Welcome to my blog, which will discuss topics in Statistics and Machine Learning. Some posts will be technical and others will be non-technical. Since this blog is about topics in both Statistics and Machine Learning, perhaps I should address the question: What is the difference between these two fields?
The short answer is: None. They are both concerned with the same question: how do we learn from data?
But a more nuanced view reveals that there are differences due to historical and sociological reasons. Statistics is an older field than Machine Learning (but young compared to Math, Physics etc). Thus, ideas about collecting and analyzing data in Statistics are rooted in the times before computers even existed.
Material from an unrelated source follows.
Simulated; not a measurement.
{"formula": "YFe2AlC", "space_group": "Cmcm", "property": "orbital make-up of the electronic states", "method": {"name": "r²SCAN, with Löwdin's projections of the states", "program": "our DFT code", "known_error": "In our tests on 61 crystals, our DFT code and VASP agreed within 0.05 eV on a centre and 1 point on a share nine times in ten, but another choice of orbitals often changes a share by 10 to 60% of itself, and typically moves a centre by 0.1 eV, or by 0.3 for an early metal's d and 0.7 for a metal's p."}, "notes": ["Our DFT code projects the states on free atoms' orbitals, made orthogonal by Löwdin's method, and our own script averages over energy, so counts and shares are approximate.", "A shell's centre is the mean energy of the middle 80% of its filled states, over all its element's atoms, and its marks are the means around their 10% and 90% points. Its count includes its share of the bonds, so a formally empty shell has one too.", "Energies are from the Fermi level, and states are counted down to −12 eV, or −17 for Y 4d, Al 3p and C 2p. A shell may have gaps between its marks, so its centre is a mean and needn't be a level. Weight in a distant band can pull a mark far out, and the centre too.", "Densities of states are of both spins, and are converged to about 5%, except beside narrow peaks and in dips. Those at the Fermi level are averaged over about 0.1 eV, so beside a steep edge they take in its tail.", "The rest of the states lies in shells that aren't named, such as most elements' outer s, or in no orbital, as between the atoms. Most metals' empty p shells aren't projected on, so their neighbours' counts and shares take in part of that weight.", "The d shell of Y is wide enough to take in part of the neighbours' states, so its weight in the filled states and at the Fermi level can be too high.", "The remaining notes are on the crystal's structure and ground state.", "r²SCAN puts the magnetic metals Cr, Fe and Co too low in energy beside many of their compounds, so one that has been made can seem unstable, most of all where that element is among its competing phases.", "r²SCAN can give a metal moments that are too large, or that the real one lacks, and can choose the wrong order."], "values": {"filled_shells": {"Y 4d": {"electrons_per_atom": 2.1, "centre_eV": null, "lower_mark_eV": null, "upper_mark_eV": -0.5}, "Fe 3d": {"electrons_per_atom": 6.8, "centre_eV": -2.38, "lower_mark_eV": -4.2, "upper_mark_eV": -0.7}, "Al 3p": {"electrons_per_atom": 2.4, "centre_eV": -2.67, "lower_mark_eV": -5.3, "upper_mark_eV": -0.8}, "C 2p": {"electrons_per_atom": 3.3, "centre_eV": -3.22, "lower_mark_eV": -4.7, "upper_mark_eV": -1.0}}, "states_at_the_fermi_level_per_eV_per_atom": 0.34, "mean_states_per_eV_per_atom_in_ranges_from_the_fermi_level": {"−1.5 to 0 eV": 0.83, "−0.3 to 0 eV": 0.53, "0 to 0.3 eV": 0.32, "0 to 1.5 eV": 0.51}, "shares_at_the_fermi_level_percent": {"Fe 3d": 54, "Y 4d": 17, "Al 3p": 14, "C 2p": 7, "the rest": 8}, "states_at_the_fermi_level_per_eV_per_atom_of_its_element": {"Y 4d": 0.3, "Fe 3d": 0.47, "Al 3p": 0.23, "C 2p": 0.12}}, "structure": {"cell": {"a": 3.602, "b": 10.886, "c": 7.322}, "sites": [["Y", "4c", 0, 0.462, 0.25], ["Fe", "8f", 0, 0.1639, 0.0508], ["Al", "4c", 0, 0.7355, 0.25], ["C", "4a", 0, 0, 0]], "relaxed_in": "r²SCAN", "starting_structure": "a calculated one from the Alexandria database"}, "ground_state": {"method": "r²SCAN", "program": "our DFT code", "energy_above_hull_meV_per_atom": 97, "magnetic_order": "antiferromagnetic"}, "notes_on_the_results": {"notes": ["Part of Y 4d lies far down, among the s bands, which pull its lower mark down to −8.2 eV, and can pull its centre too, which comes out at −2.74 eV, so neither is given as a value.", "Within 1.5 eV of the Fermi level the density of states, per eV and atom and averaged over about 0.1 eV, is highest (1.25) at the lower end of that range. Within 1.5 eV of the Fermi level it is lowest (0.31) at +0.20 eV."]}, "run_times": {"this_property": ["Our DFT code, r²SCAN single point with density of states (20 atoms, 200 k-points, 972-point k-mesh for the density of states, spin-polarised): 1.9 min on 16 vCPUs (AMD EPYC)."]}}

Of course, the field has adapted as times have changed but history matters and the result is that the way Statisticians think, teach, approach problems and choose research topics is often different than their colleagues in Machine Learning. I am fortunate to be at an institution (Carnegie Mellon) which is active in both (and I have appointments in both departments) so I get to see the similarities and differences.
If I had to summarize the main difference between the two fields I would say:
Statistics emphasizes formal statistical inference (confidence intervals, hypothesis tests, optimal estimators) in low dimensional problems.
Machine Learning emphasizes high dimensional prediction problems.
But this is a gross over-simplification. Perhaps it is better to list some topics that receive more attention from one field rather than the other. For example:
Statistics: survival analysis, spatial analysis, multiple testing, minimax theory, deconvolution, semiparametric inference, bootstrapping, time series.
Machine Learning: online learning, semisupervised learning, manifold learning, active learning, boosting.
But the differences become blurrier all the time. Check out two flagship journals:
The overlap in topics is striking. And many topics get started in one field and then are developed further in the other. For example, Reproducing Kernel Hilbert Space (RKHS) methods are hot in Machine Learning but they began in Statistics (thanks to Manny Parzen and Grace Wahba). Similarly, much of online learning has its roots in the work of the statisticians David Blackwell and Jim Hannan. And of course there are topics that are highly active in both areas such as concentration of measure, sparsity and convex optimization. There are also differences in terminology. Here are some examples:
Statistics Machine Learning
Data point Example/Instance
Regression Supervised Learning
Classification Supervised Learning
and of course:
Statisticians use R.
Machine Learners use Matlab.
Overall, the the two fields are blending together more and more and I think this is a good thing.